Personal Injury

Labor Rights Week focuses on safety and fair compensation for all workers

Worker on a wall e1530911789805 Labor Rights Week focuses on safety and fair compensation for all workers  Friday, August 31 marks the final day of Labor Rights Week, a series of annual events organized by the U.S. Department of Labor to educate workers about their basic workplace rights and to raise awareness of workplace safety and fair compensation.

The theme for the week’s events, “Promoting Labor Rights is Everyone’s Responsibility,” underscores the importance of partnerships between the Labor Department and other countries to educate migrant workers and their employers about U.S. labor laws.

“Making America’s workplaces safe and fair for everyone is the hallmark of Labor Rights Week,” said Labor Secretary Hilda Solis.” We’re committed to ensuring that workers are safe on the job and paid what they’re owed by law. This means no one can be paid less than $7.25 an hour. It means overtime must be paid for each hour above 40 a week. And it means that employers must provide a safe workplace.”

The Labor Department’s efforts are spearheaded by two Department agencies. The Wage and Hour Division, which enforces federal laws governing minimum wage, overtime pay, child labor, and migrant worker rights, has been educating workers about their rights to fair compensation and other important workplace issues. The Occupational Safety and Health Administration, which mainly focuses on protecting workers from unsafe working conditions, has been leading programs about worker safety for the week’s events.

In Salt Lake City, one of the 11 U.S. cities where the Labor Department held presentations, Mexican Consul Socorro Rovirosa told workers that it is important for workers to report labor law violations, including unpaid wages for completed work and dangerous working conditions.

“An informed community is a safe community,” Ms. Rovirosa told the audience.

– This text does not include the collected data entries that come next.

| crystal | symmetry | theory | result |
|---|---|---|---|
| SmNi4Si | No. 65 | DFT-r2SCAN | unscreened Drude plasma frequency ħω_p 4.33 eV; smallest eigenvalue of the unscreened plasma frequency tensor 3.75 eV; position of the lowest plasmon resonance 16.20 eV; −ε_1/ε_2 at 633 nm 0.46; fraction of incident sunlight absorbed by an opaque specimen 34 %; visible light transmittance of a 10 nm film 28 % |
| Mg3AuZn2 | No. 123 | DFT-r2SCAN | unscreened Drude plasma frequency ħω_p 8.03 eV; smallest eigenvalue of the unscreened plasma frequency tensor 7.47 eV; position of the lowest plasmon resonance 10.77 eV; −ε_1/ε_2 at 633 nm 2.4; fraction of incident sunlight absorbed by an opaque specimen 13 %; visible light transmittance of a 10 nm film 21 % |
| Ba2IrPt3Sn4 | No. 115 | DFT-r2SCAN | unscreened Drude plasma frequency ħω_p 4.08 eV; smallest eigenvalue of the unscreened plasma frequency tensor 2.48 eV; position of the lowest plasmon resonance 11.86 eV; −ε_1/ε_2 at 633 nm 0.60; fraction of incident sunlight absorbed by an opaque specimen 40 %; visible light transmittance of a 10 nm film 37 % |
| VCo3In2 | No. 123 | DFT-r2SCAN | unscreened Drude plasma frequency ħω_p 2.65 eV; smallest eigenvalue of the unscreened plasma frequency tensor 1.59 eV; position of the lowest plasmon resonance 14.11 eV; fraction of incident sunlight absorbed by an opaque specimen 44 %; visible light transmittance of a 10 nm film 18 %; spectral width of the hyperbolic regime 0.00 eV |
| Sr2RhSn2 | C2/m | DFT-r2SCAN | unscreened Drude plasma frequency ħω_p 2.66 eV; smallest eigenvalue of the unscreened plasma frequency tensor 1.60 eV; position of the lowest plasmon resonance 11.55 eV; fraction of incident sunlight absorbed by an opaque specimen 50 %; visible light transmittance of a 10 nm film 35 %; spectral width of the hyperbolic regime 0.00 eV |
| CaPd3B | No. 63 | DFT-r2SCAN | unscreened Drude plasma frequency ħω_p 3.72 eV; smallest eigenvalue of the unscreened plasma frequency tensor 2.74 eV; position of the lowest plasmon resonance 12.09 eV; fraction of incident sunlight absorbed by an opaque specimen 45 %; visible light transmittance of a 10 nm film 24 %; spectral width of the hyperbolic regime 0.00 eV |
| La2Pd4Pt2P | No. 139 | DFT-r2SCAN | unscreened Drude plasma frequency ħω_p 4.13 eV; smallest eigenvalue of the unscreened plasma frequency tensor 2.81 eV; position of the lowest plasmon resonance 10.96 eV; fraction of incident sunlight absorbed by an opaque specimen 47 %; visible light transmittance of a 10 nm film 35 %; spectral width of the hyperbolic regime 0.00 eV |
| BaTi2As2 | No. 139 | DFT-r2SCAN | unscreened Drude plasma frequency ħω_p 2.84 eV; position of the lowest plasmon resonance 13.32 eV; fraction of incident sunlight absorbed by an opaque specimen 63 %; visible light transmittance of a 10 nm film 45 %; average interband ε₂ between 800 and 2500 nm 9.2 |
| Mg6In5Al | No. 71 | DFT-r2SCAN | unscreened Drude plasma frequency ħω_p 8.79 eV; smallest eigenvalue of the unscreened plasma frequency tensor 8.20 eV; position of the lowest plasmon resonance 11.76 eV; −ε_1/ε_2 at 633 nm 0.83; fraction of incident sunlight absorbed by an opaque specimen 17 %; visible light transmittance of a 10 nm film 12 % |
| beta-MoNi4 | - | DFT-r2SCAN | unscreened Drude plasma frequency ħω_p 3.28 eV; smallest eigenvalue of the unscreened plasma frequency tensor 3.02 eV; position of the lowest plasmon resonance 12.60 eV; fraction of incident sunlight absorbed by an opaque specimen 34 %; visible light transmittance of a 10 nm film 8 %; spectral width of the hyperbolic regime 0.00 eV |
| Ti2IrPd | P4/mmm | DFT-r2SCAN | unscreened Drude plasma frequency ħω_p 4.28 eV; smallest eigenvalue of the unscreened plasma frequency tensor 2.40 eV; position of the lowest plasmon resonance 11.78 eV; −ε_1/ε_2 at 633 nm 0.05; fraction of incident sunlight absorbed by an opaque specimen 41 %; visible light transmittance of a 10 nm film 23 % |
| BaRhSn | No. 129 | DFT-r2SCAN | unscreened Drude plasma frequency ħω_p 3.17 eV; smallest eigenvalue of the unscreened plasma frequency tensor 2.70 eV; position of the lowest plasmon resonance 10.74 eV; −ε_1/ε_2 at 633 nm 0.31; fraction of incident sunlight absorbed by an opaque specimen 51 %; visible light transmittance of a 10 nm film 38 % |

Undocumented workers are especially prone to wage theft and workplace injury because they are fear being deported for reporting unsafe or unscrupulous working conditions. Labor officials working alongside state and international partners tried to allay those fears by addressing common misunderstandings.

“There is a lot of fear in the community, mostly fear that they’ll be deported if they complain,” a regional director Labor Department’s Labor, Wage and Hour Division James said at the Salt Lake City event. “But we know there is a lot of wage theft going on, and we just want to help people get paid for the work that they are doing,” he added, emphasizing that information reported by workers to the Labor Department wouldn’t be shared with immigration and customs officials.